**Exercise aim**
Please answer these three short questions from the commit note on DAX output and kernel memory.
1. What page size did UEK2 use?
2. Which two huge h/w page sizes are given as examples for UEK4?
3. What can DAX not be fed if its page size is not certain?

Orabug:
25911008
Orabug:
25931417
The reported kernel panics and "other oddities" are caused by
corruption of kernel memory by DAX output. This is happening due to an
apparent change between UEK2 and UEK4, whereby the underlying h/w page
size for memory acquired via kmalloc has changed. UEK2 used 4mb pages,
which the dax driver used to limit the output from the coprocessor,
who refuses to cross "page boundaries". But in UEK4 it appears that a
more intelligent approach to memory is used, and kernel memory may be
backed by a variety of huge h/w page sizes, ie, 256mb and 2gb. This
now allows DAX to produce output up to this much larger page size,
thus going beyond the actual allocation. We do not have any way to
kmalloc memory with a certain backing page size, and we cannot feed
DAX a virtual address if we are not certain of its page size.

**Extracted entries**
DFT results

[SCAN] Sr2RuNbO6 (space group Fm-3m): net magnetization = 0.0 Bohr magnetons per atom
[r2SCAN+SOC] AlZr2HfN (space group Cmcm): density of electronic states g(E) within roughly 0.4 eV on either side of the Fermi level = 0.520 states/eV per atom
[mTASK] Te2Se, two-dimensional (2D) nanosheet, two layers, turned 180°, Te over Te (remark: doubtful): ionization energy = 5.7 eV
[r2SCAN+D3(BJ)] 3R-tantalum diselenide: length of lattice vector a = 3.450 Å, unit-cell parameter c = 19.30 Å, mass density = 8.486 g/cm3, average distance from each atom to its closest neighbor = 2.593 Å, average distance d_avg from Se to the 3 nearest atoms = 2.593 Å; vs experiment: a = 3.428 Å (3R), density = 8.6 g/cm³ (3R)
[HSE06] zinc thiogallate (space group P-42m) (remark: doubtful: two programs disagree under PBEsol): average distance from each atom to its closest neighbor = 2.301 Å
[RPA@PBEsol] C15 Co2Nb (remark: doubtful: it includes the strain energy of another functional's geometry): formation enthalpy = -0.1 eV per atom; vs experiment: formation enthalpy = -13.7 kcal/mol (298 K)
[r2SCAN] CoRhPt4 (space group Cmmm), 1 + 1 superlattice: volume = 15 Å3/atom
[r2SCAN] SnNiN2 (space group I-42d) (remark: doubtful: a missing or small moment may come from starting with too little spin, or none): density of electronic states g(E) within roughly 0.4 eV on either side of the Fermi level = 0.681 states/eV per atom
| Crystal | Symmetry | Functional | Result |
|---|---|---|---|
| La4SnBiO | Cmcm, #63 | r²SCAN+rVV10 | electrons per atom (filled shells, O 2p) 4.7; band centre from the Fermi level (filled shells, O 2p) -5.11 eV |
| Co2FeGe | P4/mmm, #123 | r2SCAN | electrons per atom (filled shells, Co 3d) 7.9; band centre from the Fermi level (filled shells, Co 3d) -2.63 eV; electrons per atom (filled shells, Fe 3d) 6.6; band centre from the Fermi level (filled shells, Fe 3d) -3.64 eV; electrons per atom (filled shells, Ge 4s) 1.4; band centre from the Fermi level (filled shells, Ge 4s) -10.19 eV |
| K3Si(NO3)F6 | P63/mmc | r2SCAN | electrons per atom (filled shells, K 3p) 6.0; band centre from the valence band top (filled shells, K 3p) -11.31 eV; electrons per atom (filled shells, Si 3p) 0.6; band centre from the valence band top (filled shells, Si 3p) -5.90 eV; electrons per atom (filled shells, N 2p) 1.8; band centre from the valence band top (filled shells, N 2p) -7.53 eV |
| CsRuH2Cl8 | C2/m | r²SCAN+rVV10 | electrons per atom (filled shells, Cl 3p) 5.3; band centre from the valence band top (filled shells, Cl 3p) -1.85 eV |
| Pb2Bi2Se2S3 | P-3m1, #164 | r²SCAN+rVV10 | electrons per atom (filled shells, Pb 6s) 1.9; band centre from the valence band top (filled shells, Pb 6s) -7.25 eV; electrons per atom (filled shells, Pb 6p) 1.5; electrons per atom (filled shells, Bi 6s) 2.0; band centre from the valence band top (filled shells, Bi 6s) -10.45 eV; electrons per atom (filled shells, Bi 6p) 2.3 |
| LaNiSb | P63mc | r2SCAN | electrons per atom (filled shells, La 5d) 2.1; band centre from the Fermi level (filled shells, La 5d) -2.51 eV; electrons per atom (filled shells, La 4f) 0.2; band centre from the Fermi level (filled shells, La 4f) -1.65 eV; electrons per atom (filled shells, Ni 3d) 9.0; band centre from the Fermi level (filled shells, Ni 3d) -1.54 eV |
| Y6P5F | C2/m, #12 | r2SCAN | electrons per atom (filled shells, Y 4d) 2.0; band centre from the Fermi level (filled shells, Y 4d) -3.54 eV; electrons per atom (filled shells, P 3p) 4.0; band centre from the Fermi level (filled shells, P 3p) -3.22 eV; electrons per atom (filled shells, F 2p) 5.6; band centre from the Fermi level (filled shells, F 2p) -7.27 eV |
| MgPd6Zn5 | Cmmm, #65 | r2SCAN | electrons per atom (filled shells, Pd 4d) 9.6; band centre from the Fermi level (filled shells, Pd 4d) -3.37 eV; electrons per atom (filled shells, Zn 3d) 10; band centre from the Fermi level (filled shells, Zn 3d) -7.51 eV |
CaRhCoP2 (I-4m2, No. 119), +3% shear deformation between [110] and [001]; MACE-MPA-0 (machine-learned potential); lowest optical phonon at the zone centre (negative if imaginary): 115.5 cm⁻¹
Sr2Au2InAg (P1, No. 1); PET-OMAD-S (machine-learned potential); highest zone-centre vibration of the computed cell: 146.3 cm⁻¹; energy of mixing from SrAuAg and SrAuIn in the C2/m structure: 12.09 meV/atom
Calculated properties

Compound  Symmetry  System  Method  Remark  Result  lab value
Pt6MnMg5  No. 71  -  PBEsol+DMFT  -  computed E_g 0.00 eV  -
IrRb4O4  No. 12  neutral Ir monovacancy, 36 atoms per supercell  LDA  doubtful: the moment doesn't fit the electron count, so bands are partly filled on this k-mesh  net spin magnetisation per cell 9.503 μB; largest atomic spin magnetic moment 1.174 μB  -
CsGaCl3  P-1  -  HISS+SOC  -  computed E_g 5.55 eV  -
Zn3Mg3S4Se2  No. 8  Al at the Zn position (site 1 of 3), with 11.1% aluminum  r2SCAN0  -  computed maximum bandgap in the neighbourhood of the Fermi energy 3.446 eV; largest atomic spin magnetic moment 0.038 μB  -
tetra-auricupride (CuAu)  -  Be at the Cu position, substituted fraction x = 1/16  r2SCAN  -  DOS within ~0.4 eV of E_F 0.281 states/eV per atom  -
TiNb2Hf2C5  No. 160  neutral Hf monovacancy (site 2 of 2), 40-atom supercell, referenced to the pure elements  r2SCAN-L  doubtful: it includes the strain energy of another functional's geometry  formation enthalpy 6.32 eV  -
GaPd6Ca2  No. 12  -  PET-OMAD-S (machine-learned potential)  -  Voigt–Reuss–Hill shear modulus 36.48 GPa; Hill Young's modulus E_H 98.62 GPa; ν (Hill average) 0.352; longitudinal wave velocity of the polycrystalline aggregate 4.396 km s⁻¹; v_t (polycrystal) 2.101 km s⁻¹; Debye temperature (elastic) 270.4 K  -
Co2N  Pnnm  -  PBEsol  -  atomic volume 8.8 Å³/atom  volume 9.52 Å³/atom (diffraction)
Calculated properties

1. Hf1 O8 Si2 Zr1 in I-4m2, +1% biaxial strain in the (110) plane, other dimensions held: DFT (PBE) (remark: doubtful) energy relative to the unstrained cell 3.092 meV/atom
2. Cd5 S2 Se2 Te1 in I-4m2, +0.75% biaxial strain in the (100) plane: DFT (PBEsol) energy relative to the unstrained cell 0.616 meV/atom, mean in-plane stress, positive in tension 0.597 GPa
3. O2 Pb1 Sn1 in P4mm, +3.6% biaxial strain in the (001) plane, other dimensions held: DFT-LDA energy relative to the unstrained cell 23.27 meV/atom, mean in-plane stress, positive in tension 5.638 GPa
4. C3 Pb1 Sn2 in P3m1, -3% uniaxial strain along [0001], other dimensions held: SevenNet-0 (machine-learned potential) energy relative to the unstrained cell 11.58 meV/atom, uniaxial stress, positive in tension -7.510 GPa
5. N4 Ta3 W3 in P4mm, +2.25% uniaxial strain along [001]: DFT (PBEsol) (remark: doubtful) energy relative to the unstrained cell 7.780 meV/atom
6. C1 In2 S1 in P3m1, -1% biaxial strain in the (0001) plane: DFT (PBEsol) energy relative to the unstrained cell 2.528 meV/atom, mean in-plane stress, positive in tension -1.895 GPa
7. alpha-silicon nitride in P31c, +2.4% biaxial strain in the (0001) plane: SevenNet-0+D3(BJ) (machine-learned potential) energy relative to the unstrained cell 17.59 meV/atom, mean in-plane stress, positive in tension 10.89 GPa
8. Bi3 In1 S3 Se3 in R3m, +2% biaxial strain in the (001) plane: PET-MAD-S 1.6+D3(BJ) (machine-learned potential) energy relative to the unstrained cell 5.779 meV/atom, mean in-plane stress, positive in tension 1.717 GPa
9. Hf2 N4 Ti1 Zr1 in P2/m, +2% biaxial strain in the (100) plane: MACE-MPA-0 (machine-learned potential) energy relative to the unstrained cell 12.53 meV/atom, mean in-plane stress, positive in tension 8.706 GPa
10. Ge7 Sn1 in P3m1, +3% biaxial strain in the (0001) plane, other dimensions held: DFT (PBEsol) energy relative to the unstrained cell 19.21 meV/atom, mean in-plane stress, positive in tension 4.073 GPa
11. B2AlP2As in P3m1, +1.2% uniaxial strain along [0001]: DFT (PBEsol) energy relative to the unstrained cell 1.855 meV/atom, uniaxial stress, positive in tension 3.327 GPa
12. zinc-blende aluminium phosphide in F-43m, +0.75% biaxial strain in the (001) plane: DFT (PBE) energy relative to the unstrained cell 0.917 meV/atom, mean in-plane stress, positive in tension 0.932 GPa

First-principles data

triclinic GaInZnSe2STe in P1
functional: PET-OMAD-S+D3(BJ) (machine-learned potential)
formation energy: -0.52 eV/atom

ε-HfH2 in I4/mmm
functional: LAK
density of states within about 0.4 eV of the Fermi level: 0.175 states/eV per atom

rhombohedral ThLiNSe in R-3m
functional: MACE-MPA-0+D3(BJ) (machine-learned potential)
lowest optical phonon at the zone centre (negative if imaginary): 82.47 cm⁻¹

tetragonal Al4Hg3InZn4 in I4mm
functional: hybrid DFT (HSE06)
calculated band gap: 0.00 eV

* cubic PtCu₂Al [F4̄3m]: vdW-DF-C09 (remark: without LO-TO splitting) maximum zone-center phonon frequency (no LO-TO splitting) 299 cm^-1
* monoclinic CdCN₂ [C2/m]: PET-OMAD-S (machine-learned potential) bulk modulus B 92 GPa
* Heusler Co₂MnSb [Fm3̄m], at 6 GPa: HSE06 density of states N(E) averaged over approximately EF ± 0.2 eV 0.158 states/eV per atom, spin polarization near the Fermi level 79.91 %, largest on-site spin moment 3.828 Bohr magnetons
* trigonal Cd₃Hg₂ZnS₆ [P3m1]: PBEsol bulk modulus B 62 GPa
* trigonal AlGeO₃ [P3̄1m]: GW (G0W0 from r2SCAN) calculated Eg 6.21 eV
* KSrHgP [F-43m]: PBEsol me* 0.19 m_0
* tetragonal YIr₂Sn [I4/mmm]: HSE06 Debye temperature ΘD from the average sound velocity 316.2 K
* tetragonal CuGa₂AsS₂ [I4̄m2], +2% uniaxial strain along [100], other dimensions held: HSE06 average nearest-neighbor distance ⟨dNN⟩ 2.363 Å, shortest bond length from S to its first coordination sphere 2.347 Å
* MgTiIrPt [I-4m2]: LDA (remark: doubtful: it includes the strain energy of another functional's geometry) enthalpy of formation -0.81 eV atom⁻¹
* tetragonal La₁₀CuAu [I4/mmm]: LDA (VWN) density of states N(E) averaged over approximately EF ± 0.4 eV 1.493 states/eV per atom
* tetragonal WPt₃In₂ [P4/mmm]: HSEsol bulk modulus B 217 GPa
* tetragonal Ba₄Sc₄As₃P [I4mm]: r2SCAN atomic volume 33.5 A^3/atom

**Answer for the task**
1. 4mb
2. 256mb and 2gb
3. A virtual address